I’m a Black Country girl. Born and bred. I left once, but soon came back. I remember writing my first short story, The Dark Night, aged seven, about a night-time car journey home through the Black Country landscape. It was a murder story. Everyone died. As a kid, it seemed to me that I could blink and see different aspects of the place at any time: factory chimneys and corrugated roofs next to rolling hills next to high-rise blocks next to urban farmland next to the tangle of canals. I make it sound like it’s romantic, like the Yorkshire Dales, somewhere like that. It isn’t. At all. At school, most of us had asthma, doubtless caused by the poor industrial air, but in school holidays, we’d go blackberrying over Pony Bank and there’d be actual ponies there. Who they belonged to, I still don’t know, but we used to have a go at riding them, saddleless, with the sound of the factory bull-horn in the background. If anyone minded us doing it, they never said.
And that’s the other thing about the Black Country: the people. We are a particular type. We’ve got this melancholy pride about the place that we’ll never properly admit to, but call any one of us Black Country folk a ‘Brummie’, and see what happens. All of this, it seems to me, this combination of a brooding, wheezing, semi-industrial backdrop and the people who live there, remains a major influence on my writing. I don’t know for sure precisely what it is. Maybe it’s the little alleyways or the crooked terraced houses built on open-cast mining. Maybe it’s the ugliness and the grime, the Brutalist nature of the architecture that continues to present inspiration and be a spur to my imagination. There’s something overwhelming about concrete, isn’t there? Something threatening.
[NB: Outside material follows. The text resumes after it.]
0.8696, 0.3255, 0.7422], ["O", 0.5341, 0.7331, 0.9609], ["O", 0.7187, 0.3823, 0.6707], ["Sm", 0.1038, 0.8168, 0.9037], ["O", 0.3631, 0.3767, 0.4609], ["O", 0.3991, 0.0352, 0.6696], ["O", 0.6236, 0.1054, 0.4544], ["O", 0.8759, 0.3877, 0.9859], ["O", 0.5891, 0.4272, 0.7521], ["O", 0.9994, 0.6065, 0.7514], ["O", 0.1011, 0.4133, 0.7679], ["B", 0.7169, 0.0303, 0.818], ["O", 0.9148, 0.8691, 0.8775], ["Sm", 0.385, 0.5511, 0.6197], ["Sm", 0.9803, 0.4431, 0.5848], ["B", 0.3235, 0.7155, 0.717], ["Sm", 0.4621, 0.2228, 0.6238], ["O", 0.4145, 0.3895, 0.6657], ["B", 0.9463, 0.0231, 0.7278], ["Sm", 0.7881, 0.0874, 0.6257], ["O", 0.9256, 0.4615, 0.6673], ["O", 0.7943, 0.9865, 0.5568], ["O", 0.7694, 0.4621, 0.8158], ["O", 0.7589, 0.9254, 0.797], ["O", 0.6944, 0.0363, 0.8622], ["O", 0.6036, 0.7884, 0.8863], ["O", 0.1059, 0.0345, 0.8973], ["B", 0.18, 0.2118, 0.6139], ["Sm", 0.9355, 0.7824, 0.8083], ["O", 0.0887, 0.8857, 0.6499], ["Sm", 0.1344, 0.0738, 0.8212], ["Sm", 0.4896, 0.8518, 0.6336], ["O", 0.802, 0.6512, 0.8541], ["O", 0.7435, 0.2613, 0.4989], ["O", 0.7857, 0.5088, 0.5781]]}, "definitions": "The barrier for holes is the channel's valence edge less the insulator's, and that for electrons is the insulator's conduction edge less the channel's. By our own rule, the glass's valence edge passes over one filled level for every 20 anions, which in oxides usually puts it 0.2 to 0.7 eV under the highest, and with nitrogen can put it further. Its conduction edge passes over up to as many empty levels that are spread over fewer than ten atoms.", "run_times": ["r²SCAN and HSE06 on the channel's crystal in our DFT code (8 atoms): 26 s on 16 vCPUs (Intel Xeon).", "melt, quench and vibrations of the glass with PET-MAD, 6 runs (100 atoms): 1,105 to 3,260 s each on 4 vCPUs (AMD EPYC, Intel Xeon).", "r²SCAN relaxation of the glass in our DFT code, 6 runs (100 atoms): 294 to 645 s each on 16 vCPUs (AMD EPYC, Intel Xeon).", "levels of the glass in our DFT code, once with HSE06 and twice with dielectric-dependent PBE0, 6 runs (100 atoms): 169 to 279 s each on 16 vCPUs (AMD EPYC, Intel Xeon).", "melt and quench of the insulator on the channel with PET-MAD, 10 runs (219 atoms): 625 to 1,197 s each on 16 vCPUs (AMD EPYC, Intel Xeon).", "r²SCAN relaxation of the stack in our DFT code, 10 runs (219 atoms): 126 to 310 s each on 16 vCPUs (AMD EPYC, Intel Xeon)."]}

There’s something forensic about those flickering fluorescent lights that line the stairwells of council flats. Something disturbing about sounds that you might hear, but can’t quite distinguish. Something odd about that Black Country intonation – have a listen to the dialect and you’ll hear it. And the canals…what better place for secrets and grudges to hide?
When I was walking and thinking and plotting, maybe it was all this that influenced what I wrote. The characters evolved from the setting rather than fixed themselves to it. They are crooked, disturbing, odd characters, and they have secrets and grudges. And they tell lies, these characters. Maybe I’m just too much a part of the place to see it. Whatever it was, it was the right place to set my novel, which had to be called The Black Country, really.